**What you need to do**:
• A. According to the article on £1 houses in Liverpool, how long must families stay in a house they are allocated under the council scheme?
• B. List the three groups of people for whom, according to the article on £1 houses in Liverpool, the rundown area becomes a magnet at night.
• C. In one or two sentences, explain why the agent in the article on £1 houses in Liverpool calls the pricing "a little bit tricky".
** Selected excerpt follows **
A YOUNG couple who bought their home for £1 were left stunned when an estate agent valued it – at £125,000.
Mel and Rob Hilton-Phillips bought their three-bedroom terraced home in Liverpool through a local council scheme and spent £40,000 turning it into their “dream home”.
The childhood sweethearts – who feature on Channel 4’s £1 Houses: Britain’s Cheapest Street – moved onto the Webster Triangle in Wavertree, Liverpool, 12 months ago
But, with derelict houses all around, Mel, 30, told the show she was intimidated by the gangs that took over the area at night and a local woman who pooed in the street outside.
Now Mel and Rob, 33, are beaming after discovering their home has made a tidy £85k profit.
The couple bought the house though a council scheme to sell off empty houses for a quid, which was set up to bring 6,000 empty properties back into use.
Families can apply to the council to buy the properties, and, if successful, they are allocated a house on the condition they stay there for five years.
Despite receiving 2,500 applications, progress has been slow and a council spokesman says only 58 families have been moved into the houses, which all come without plumbing or electricity.
As a result, the empty houses have been targeted by arsonists and gangs, who linger in the streets causing trouble, making life hell for the few families that have moved in.
On Mel and Rob’s street, only three out of 17 houses are occupied and the couple worried that would affect their chances of moving on.
“Even if we wanted to sell, we probably couldn’t right now because the houses around us aren’t full,” Mel says.
But after looking round the house, the agent shares the good news, saying: “The pricing obviously is a little bit tricky because there aren’t many comparables.
“Price wise I’d say at the moment about £120,000 to £125,000.”
And she adds that when the other houses are done up they would be looking at £130,00-£135,000.
The Liverpool City Council penalises owners who move before the five year term, taking up to 25 per cent of the sale price. But Rob is still considering selling up.
“I’ve always said – if we can double what we spent on the house, then we’d make sound investment,” he says. “On that valuation, we’ve more or less trebled it.”
Mel adds: “We need to weigh up whether it’s worth selling up and getting out now.”
In the first episode, Mel and Rob admitted that their dream home became a nightmare when darkness fell.
At night, the rundown area becomes a magnet for gangs, drug dealers and arsonists. Last year, they even found a bullet on their doorstep after a mass shooting nearby.
Another resident found 40 bags of cannabis with a street value of £30,000 dumped in a skip.
** End of Selected excerpt **
** Dataset records follows **
Computed values

| crystal | symmetry | case | method | result | measured |
|---|---|---|---|---|---|
| Ta2BSe2 | P-3m1 | - | r2SCAN+rVV10 | volume 17.9 Å³/atom | - |
| Ba$_{2}$TeO$_{3}$ | Imm2 | - | r2SCAN+rVV10 | net moment 0.00 μB/atom | - |
| Ni$_{2}$BaAsP | P4/nmm | - | r²SCAN | energy of formation -0.81 eV/atom | - |
| La3GdO6 | P3m1 | - | r²SCAN | energy of formation -3.67 eV/atom | - |
| WKSbO$_{6}$ | P4/nmm | - | r²SCAN | energy of formation -1.96 eV/atom | - |
| Co$_{4}$Mn$_{2}$NbGe | P4/mmm | - | r²SCAN | density 8.53 g/cm³; cohesive energy 4.68 eV/atom; states at Fermi level 0.24 per eV per atom | - |
| CsIO3 | R3m | - | r2SCAN0 | calculated band gap 5.45 eV | band gap 4.2 eV (powder) |
| GeSiH6Br2 | Cm | - | r2SCAN+D4 | density 2.51 g/cm³; energy above competing phases 52 meV/atom | - |
| KV5S8 | Cm | - | r2SCAN linear response | magnon bandwidth by linear response 318 meV; Curie-Weiss temperature by linear response 342 K; spin-wave stiffness by linear response 639 meV Å²; mean-field Curie temperature by linear response 577 K | - |
| Mn$_{4}$MgTe$_{5}$ | C222$_{1}$ | - | r2SCAN+rVV10 | volume 24.6 Å³/atom | - |
| rubidium hexafluoroplumbate (Rb$_{2}$PbF$_{6}$) | P$\bar{3}$m1 | - | r2SCAN+rVV10 | volume 16.9 Å³/atom | - |
| Yb$_{2}$LuO$_{5}$B | P2/m | - | r²SCAN | energy of formation -3.18 eV/atom | - |
| Al$_{2}$CuSi$_{4}$O$_{12}$ | C2 | - | r²SCAN | calculated band gap 1.03 eV | - |
| OsSbS | P2$_{1}$/c | - | r²SCAN | net moment 0.00 μB/atom | - |
| elpasolite AlNaRb$_{2}$F$_{6}$ | Fm$\bar{3}$m | - | r²SCAN | calculated least direct gap 8.15 eV | - |
| K3Al2F9 | P4/mmm | - | r²SCAN | net moment 0.00 μB/atom | - |
| Be$_{3}$Cu$_{2}$Zr | P6/mmm | - | r²SCAN | energy of formation -0.25 eV/atom | - |
| Al$_{8}$Fe$_{4}$Th | I4/mmm | - | r²SCAN | density 5.70 g/cm³; energy above competing phases -38 meV/atom; cohesive energy 4.46 eV/atom; states at Fermi level 0.49 per eV per atom | - |
| chalcopyrite zinc silicon arsenide | - | - | the RPA on the volume (on PBEsol's orbitals) | volume by the RPA 21.73 Å³ per atom | - |
| Ru₃NdSi₂ | P6/mmm | ISPIN = 1 | GGA-PBE | energy of formation -0.62 eV/atom | - |
| SnVRh$_{2}$ | I4/mmm | - | r²SCAN | energy of formation -0.49 eV/atom | - |
| NiBaS$_{2}$ | Cmcm | - | r²SCAN | energy of formation -1.40 eV/atom | - |
| Cu$_{2}$Ni$_{6}$O$_{9}$H$_{2}$ | C2/m | - | r2SCAN+rVV10 | net moment 0.00 μB/atom | - |
| Rh$_{5}$FeSc$_{2}$B$_{2}$ | P4/mbm | - | r²SCAN | energy of formation -0.81 eV/atom | - |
Calculated properties

1. Si, Al_Si, q = -1, without phonon-carrier scattering: r2SCAN + T-matrix and Boltzmann transport (remark: this method missed its lab check on dopants that give free carriers) defect concentration for a 10% reduction in lattice thermal conductivity at 300 K 4.7e+19 cm⁻³
2. bixbyite In₂O₃, Pd_In, In site with S₆ symmetry, charge state +1, free-carrier scattering neglected: r2SCAN + T-matrix and Boltzmann transport (remark: this method missed its lab check on dopants that give free carriers; the defect's scattering is probably a little low) defect concentration for a 10% reduction in lattice thermal conductivity at 300 K 2.2e+20 cm⁻³
3. wurtzite AlN (P63mc), O on N's site, charge -1, O relaxed off the site, no free-carrier scattering, averaged over directions: HSE06 (partly with r2SCAN force constants) + T-matrix and Boltzmann transport (remark: the same calculation in r2SCAN missed its lab check on dopants that give free carriers; the defect's scattering is probably a little low) defect concentration for a 10% reduction in lattice thermal conductivity at 300 K 2.7e+18 cm⁻³, defect concentration for a 50% reduction in lattice thermal conductivity at 300 K 4.3e+19 cm⁻³
4. ZnInGaO₄ (R3m, rhombohedral), Cr_In, charge-neutral defect with 3 unpaired electrons, ordered configuration, averaged over crystal directions: r2SCAN + T-matrix and Boltzmann transport (remark: this method missed its lab check; leaves out scattering by the defect's spin or reorientation; the real, disordered material conducts heat much less well) defect concentration for a 10% reduction in lattice thermal conductivity at 300 K 1.9e+20 cm⁻³
5. bromellite (BeO), Zn_Be, defect charge q = 0, orientation-averaged: r2SCAN + T-matrix and Boltzmann transport (remark: this method missed its lab check) defect concentration for a 10% reduction in lattice thermal conductivity at 300 K 7.1e+18 cm⁻³, defect concentration for a 50% reduction in lattice thermal conductivity at 300 K 9.2e+19 cm⁻³
6. 4H-SiC (P63mc), Mg on C's site, 4H polytype, quasi-cubic (k) C site, charge +2, 2 unpaired electrons, Mg relaxed off the site, no free-carrier scattering, averaged over directions: HSE06 (partly with r2SCAN force constants) + T-matrix and Boltzmann transport (remark: the same calculation in r2SCAN missed its lab check on dopants that give free carriers; the defect's scattering is probably a little low; leaves out scattering by the defect's spin or reorientation; may not be converged in the phonon mesh; from a small supercell, whose images affect the defect strongly) defect concentration for a 10% reduction in lattice thermal conductivity at 300 K 2.2e+18 cm⁻³, defect concentration for a 50% reduction in lattice thermal conductivity at 300 K 3.8e+19 cm⁻³
7. MgO (Fm-3m), Br on O's site, charge +1, no free-carrier scattering: HSE06 (partly with r2SCAN force constants) + T-matrix and Boltzmann transport (remark: the same calculation in r2SCAN missed its lab check on dopants that give free carriers; the defect's scattering is probably a little low) defect concentration for a 10% reduction in lattice thermal conductivity at 300 K 2e+19 cm⁻³, defect concentration for a 50% reduction in lattice thermal conductivity at 300 K 3.4e+20 cm⁻³
8. GaN, Mn_Ga, charge state -1, 5 unpaired electrons, free-carrier scattering neglected, directionally averaged: r2SCAN + T-matrix and Boltzmann transport (remark: this method missed its lab check on dopants that give free carriers; the defect's scattering is probably a little low; leaves out scattering by the defect's spin or reorientation) defect concentration for a 10% reduction in lattice thermal conductivity at 300 K 2.3e+19 cm⁻³, defect concentration for a 50% reduction in lattice thermal conductivity at 300 K 3.2e+20 cm⁻³
9. GaP, Hᵢ, q = +1, without phonon-carrier scattering: PBEsol (partly with r2SCAN force constants) + T-matrix and Boltzmann transport (remark: the same calculation in r2SCAN missed its lab check on dopants that give free carriers; the defect's scattering is probably a little low; rough, as an atom is too loosely held to be harmonic) defect concentration for a 10% reduction in lattice thermal conductivity at 300 K 9.9e+17 cm⁻³, defect concentration for a 50% reduction in lattice thermal conductivity at 300 K 2.4e+19 cm⁻³
10. zinc blende BP (F4̄3m, cubic), Cᵢ, charge state +1, 1 unpaired electron, free-carrier scattering neglected: PBEsol (partly with r2SCAN force constants) + T-matrix and Boltzmann transport (remark: the same calculation in r2SCAN missed its lab check on dopants that give free carriers; leaves out scattering by the defect's spin or reorientation; from a small supercell, whose images affect the defect strongly) defect concentration for a 10% reduction in lattice thermal conductivity at 300 K 2.3e+18 cm⁻³, defect concentration for a 50% reduction in lattice thermal conductivity at 300 K 4e+19 cm⁻³
11. zinc-blende GaAs (F-43m), Ag on Ga's site, charge -2, no free-carrier scattering: HSE06 (partly with r2SCAN force constants) + T-matrix and Boltzmann transport (remark: the same calculation in r2SCAN missed its lab check on dopants that give free carriers; the defect's scattering is probably a little low) defect concentration for a 10% reduction in lattice thermal conductivity at 300 K 5.9e+18 cm⁻³, defect concentration for a 50% reduction in lattice thermal conductivity at 300 K 1.5e+20 cm⁻³
12. cubic diamond (C), Zr_C, neutral charge state: PBEsol (partly with r2SCAN force constants) + T-matrix and Boltzmann transport (remark: the same calculation in r2SCAN missed its lab check; from a small supercell, whose images affect the defect strongly) defect concentration for a 10% reduction in lattice thermal conductivity at 300 K 9.7e+17 cm⁻³, defect concentration for a 50% reduction in lattice thermal conductivity at 300 K 1.5e+19 cm⁻³
13. sapphire (Al₂O₃), Br_O, defects of charge +1, no scattering by free electrons or holes, mean over crystal directions: PBEsol (partly with r2SCAN force constants) + T-matrix and Boltzmann transport (remark: the same calculation in r2SCAN missed its lab check on dopants that give free carriers; the defect's scattering is probably a little low) defect concentration for a 10% reduction in lattice thermal conductivity at 300 K 2.5e+19 cm⁻³, defect concentration for a 50% reduction in lattice thermal conductivity at 300 K 4.1e+20 cm⁻³
14. c-BN, Fᵢ, q = -1, without phonon-carrier scattering: PBEsol (partly with r2SCAN force constants) + T-matrix and Boltzmann transport (remark: the same calculation in r2SCAN missed its lab check on dopants that give free carriers; the defect's scattering is probably a little low) defect concentration for a 10% reduction in lattice thermal conductivity at 300 K 4.4e+18 cm⁻³, defect concentration for a 50% reduction in lattice thermal conductivity at 300 K 6.3e+19 cm⁻³
15. β-Ga2O3 (C2/m), interstitial H, charge +1, no free-carrier scattering, averaged over directions: HSE06 (partly with r2SCAN force constants) + T-matrix and Boltzmann transport (remark: the same calculation in r2SCAN missed its lab check on dopants that give free carriers; the defect's scattering is probably a little low) defect concentration for a 10% reduction in lattice thermal conductivity at 300 K 2.3e+20 cm⁻³
16. m-HfO₂, Sn_Hf, defect charge q = 0, orientation-averaged: PBEsol (partly with r2SCAN force constants) + T-matrix and Boltzmann transport (remark: the same calculation in r2SCAN missed its lab check; the host's anharmonic force constants fit less well than usual) defect concentration for a 10% reduction in lattice thermal conductivity at 300 K 2.4e+20 cm⁻³
17. zinc-blende GeSi (F-43m), Se on Ge's site, ordered model, charge +1, 1 unpaired electron, no free-carrier scattering: PBEsol (partly with r2SCAN force constants) + T-matrix and Boltzmann transport (remark: the same calculation in r2SCAN missed its lab check on dopants that give free carriers; leaves out scattering by the defect's spin or reorientation; from a small supercell, whose images affect the defect strongly; the real, disordered material conducts heat much less well) defect concentration for a 10% reduction in lattice thermal conductivity at 300 K 3.8e+18 cm⁻³, defect concentration for a 50% reduction in lattice thermal conductivity at 300 K 6.7e+19 cm⁻³
18. ZnO, La_Zn, defects of charge +1, no scattering by free electrons or holes, mean over crystal directions: r2SCAN + T-matrix and Boltzmann transport (remark: this method missed its lab check on dopants that give free carriers; the defect's scattering is probably a little low) defect concentration for a 10% reduction in lattice thermal conductivity at 300 K 5.3e+18 cm⁻³, defect concentration for a 50% reduction in lattice thermal conductivity at 300 K 1.3e+20 cm⁻³
19. zinc blende AlP, Ge_Al, q = +1, without phonon-carrier scattering: HSE06 (partly with r2SCAN force constants) + T-matrix and Boltzmann transport (remark: the same calculation in r2SCAN missed its lab check on dopants that give free carriers; the defect's scattering is probably a little low) defect concentration for a 10% reduction in lattice thermal conductivity at 300 K 1.4e+19 cm⁻³, defect concentration for a 50% reduction in lattice thermal conductivity at 300 K 1.9e+20 cm⁻³
20. c-BAs, Sn_B, q = +1, without phonon-carrier scattering: r2SCAN + T-matrix and Boltzmann transport (remark: this method missed its lab check on dopants that give free carriers) defect concentration for a 10% reduction in lattice thermal conductivity at 300 K 4.8e+17 cm⁻³, defect concentration for a 50% reduction in lattice thermal conductivity at 300 K 5.2e+18 cm⁻³
21. Ge, Siᵢ, neutral charge state: HSE06 (partly with r2SCAN force constants) + T-matrix and Boltzmann transport (remark: the same calculation in r2SCAN missed its lab check; from a small supercell, whose images affect the defect strongly) defect concentration for a 10% reduction in lattice thermal conductivity at 300 K 8.1e+18 cm⁻³, defect concentration for a 50% reduction in lattice thermal conductivity at 300 K 1.4e+20 cm⁻³
22. AlAs, S_As, q = +1, without phonon-carrier scattering: r2SCAN + T-matrix and Boltzmann transport (remark: this method missed its lab check on dopants that give free carriers; the defect's scattering is probably a little low) defect concentration for a 10% reduction in lattice thermal conductivity at 300 K 1.1e+19 cm⁻³, defect concentration for a 50% reduction in lattice thermal conductivity at 300 K 2e+20 cm⁻³
23. AlSb, Niᵢ, neutral charge state: HSE06 (partly with r2SCAN force constants) + T-matrix and Boltzmann transport (remark: the same calculation in r2SCAN missed its lab check) defect concentration for a 10% reduction in lattice thermal conductivity at 300 K 5.3e+18 cm⁻³, defect concentration for a 50% reduction in lattice thermal conductivity at 300 K 7.6e+19 cm⁻³
24. β-Si₃N₄ (P6₃/m, hexagonal), vacancy on N's site, N 2c site on the threefold axis, +1 charge state, free-carrier scattering neglected, directionally averaged: HSE06 (partly with r2SCAN force constants) + T-matrix and Boltzmann transport (remark: the same calculation in r2SCAN missed its lab check on dopants that give free carriers; the defect's scattering is probably a little low; this method makes the pure crystal's conductivity far too high; a defect's relative effect may be much too large; a lower structure may have been missed; this charge state may not be the stable one) defect concentration for a 10% reduction in lattice thermal conductivity at 300 K 6.5e+18 cm⁻³, defect concentration for a 50% reduction in lattice thermal conductivity at 300 K 1.1e+20 cm⁻³
25. m-ZrO₂, As_Zr, defects of charge -1, no scattering by free electrons or holes, mean over crystal directions: PBEsol (partly with r2SCAN force constants) + T-matrix and Boltzmann transport (remark: the same calculation in r2SCAN missed its lab check on dopants that give free carriers; the defect's scattering is probably a little low; the host's anharmonic force constants fit less well than usual) defect concentration for a 10% reduction in lattice thermal conductivity at 300 K 1.2e+20 cm⁻³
compound, symmetry, system, method, remark, result
TiSiO4, Cmmm, -, PBE, doubtful, lowest Γ-point phonon frequency excluding acoustic modes (imaginary reported as negative) 25.95 cm⁻¹; one-third of the trace of the high-frequency dielectric tensor 5.748; long-wavelength index of refraction (isotropic average) 2.397
Ge3Si3N8, C2, -1.5% biaxial strain in the (001) plane, PBEsol, -, mean atomic volume 10 Å^3/atom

V2AlC (space group P63/mmc), interstitial H, another low site, H next to 3 Al and 2 V, 1.67 Å from the nearest ideal Al site by RPBE on rescaled r2SCAN geometries (remark: not checked against measurements) -> relative energy (above r2SCAN's most stable site, which has H next to 3 V and 3 Al and 1 C; without zero-point energy) 0.22 eV
Mo3Al (space group Pm-3n), interstitial H atom, alternative low-energy site, H coordinated by 4 Mo, 1.75 Å from the nearest ideal Mo position by PBEsol on rescaled r2SCAN geometries (remark: not checked against measurements) -> E − E_ref (no ZPE, ref. = most stable site in r2SCAN, with H adjacent to 3 Mo + 1 Al) 0.07 eV
titanium disilicide (space group Fddd), interstitial O atom, alternative low-energy site, O coordinated by 2 Si, 1.26 Å from the nearest ideal Si position by r2SCAN+rVV10 on rescaled r2SCAN geometries (remark: not checked against measurements) -> E − E_ref (no ZPE, ref. = most stable site in r2SCAN, with O adjacent to 2 Si + 1 Ti) 0.04 eV
titanium trialuminide (space group I4/mmm), interstitial O atom, another low-energy site, O with 1 Ti and 4 Al neighbors, 1.83 Å from the nearest ideal Ti lattice position by PBEsol on rescaled r2SCAN geometries (remark: not checked against measurements) -> E − E_ref (no ZPE, ref. = most stable site in r2SCAN, with O adjacent to 3 Al + 2 Ti) 0.00 eV
Ti2AlC (space group P63/mmc), interstitial H atom, another low-energy site, H with 3 Al and 2 Ti neighbors, 1.76 Å from the nearest ideal Al lattice position by DFT-r2SCAN (remark: not checked against measurements) -> E − E_ref (no ZPE, ref. = most stable site in r2SCAN, with H adjacent to 1 Al + 3 Ti) 0.22 eV
Co (space group Fm-3m), interstitial F, ferromagnetic, another low site, F next to 6 Co, 1.78 Å from the nearest ideal Co site by PBEsol on rescaled RPBE geometries (remark: not checked against measurements) -> relative energy (above RPBE's most stable site, which has F next to 4 Co; without zero-point energy) 0.08 eV
IrAl (space group Pm-3m), interstitial N atom, another low-lying configuration, nitrogen surrounded by 4 aluminum and 2 iridium atoms, 1.50 Å from the nearest iridium position in the pristine host by PBEsol on rescaled r2SCAN geometries (remark: not checked against measurements; the real crystal is probably full of vacancies, unlike this ideal one) -> E − E_ref (no ZPE, ref. = most stable site in r2SCAN, with N adjacent to 4 Al + 2 Ir) 0.01 eV
tantalum heminitride (space group P-31m), interstitial H atom, another low-energy site, H with 6 Ta and 2 N neighbors, 2.14 Å from the nearest ideal Ta lattice position by RPBE on rescaled r2SCAN geometries (remark: not checked against measurements) -> E − E_ref (no ZPE, ref. = most stable site in r2SCAN, with H adjacent to 6 Ta + 2 N) 0.06 eV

Simulation summary

DFT-HSE06 run on a Ga vacancy near the interface of Al2O3 on GaN(0001), 6.1 Å into the GaN from interface 1, the Ga face, (0001), of GaN against Al2O3, at a site bonded to 4 N (remark: one site in one model; the defect moves or rebonds away from this site; not converged with the cell's size; this method missed its lab check; includes rebonding) finished: configuration coordinate displacement ΔQ for the +2/0 transition = 12.1 amu^½ Å
DFT-HSE06 run on wurtzite AlN, Ru_Al, net spin 0 μB at charge +1 and 1 μB at charge 0 finished: configuration coordinate displacement ΔQ for the +1/0 transition = 1.30 amu^½ Å, max. atomic displacement, +1/0 = 0.16 Å
DFT-HSE06 run on diamond-cubic Ge (Fd-3m), Ni on Ge's site, net spin 1 μB at charge -1 and 2 μB at charge -2 (remark: the spin is unsure) finished: configuration coordinate displacement ΔQ for the -1/-2 transition = 2.23 amu^½ Å, max. atomic displacement, -1/-2 = 0.08 Å
DFT-HSE06 run on alpha-GaN, V_Ga–H_i center, net spin 1 μB at charge +1 and 2 μB at charge 0 (remark: the spin is unsure; may be a broken-symmetry spin state) finished: configuration coordinate displacement ΔQ for the +1/0 transition = 1.94 amu^½ Å, max. atomic displacement, +1/0 = 0.21 Å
** End of Dataset records **
**Task solutions**:
• A. Five years.

• B.
- Gangs
- Drug dealers
- Arsonists

• C. The agent finds the pricing a little tricky because there are not many comparables.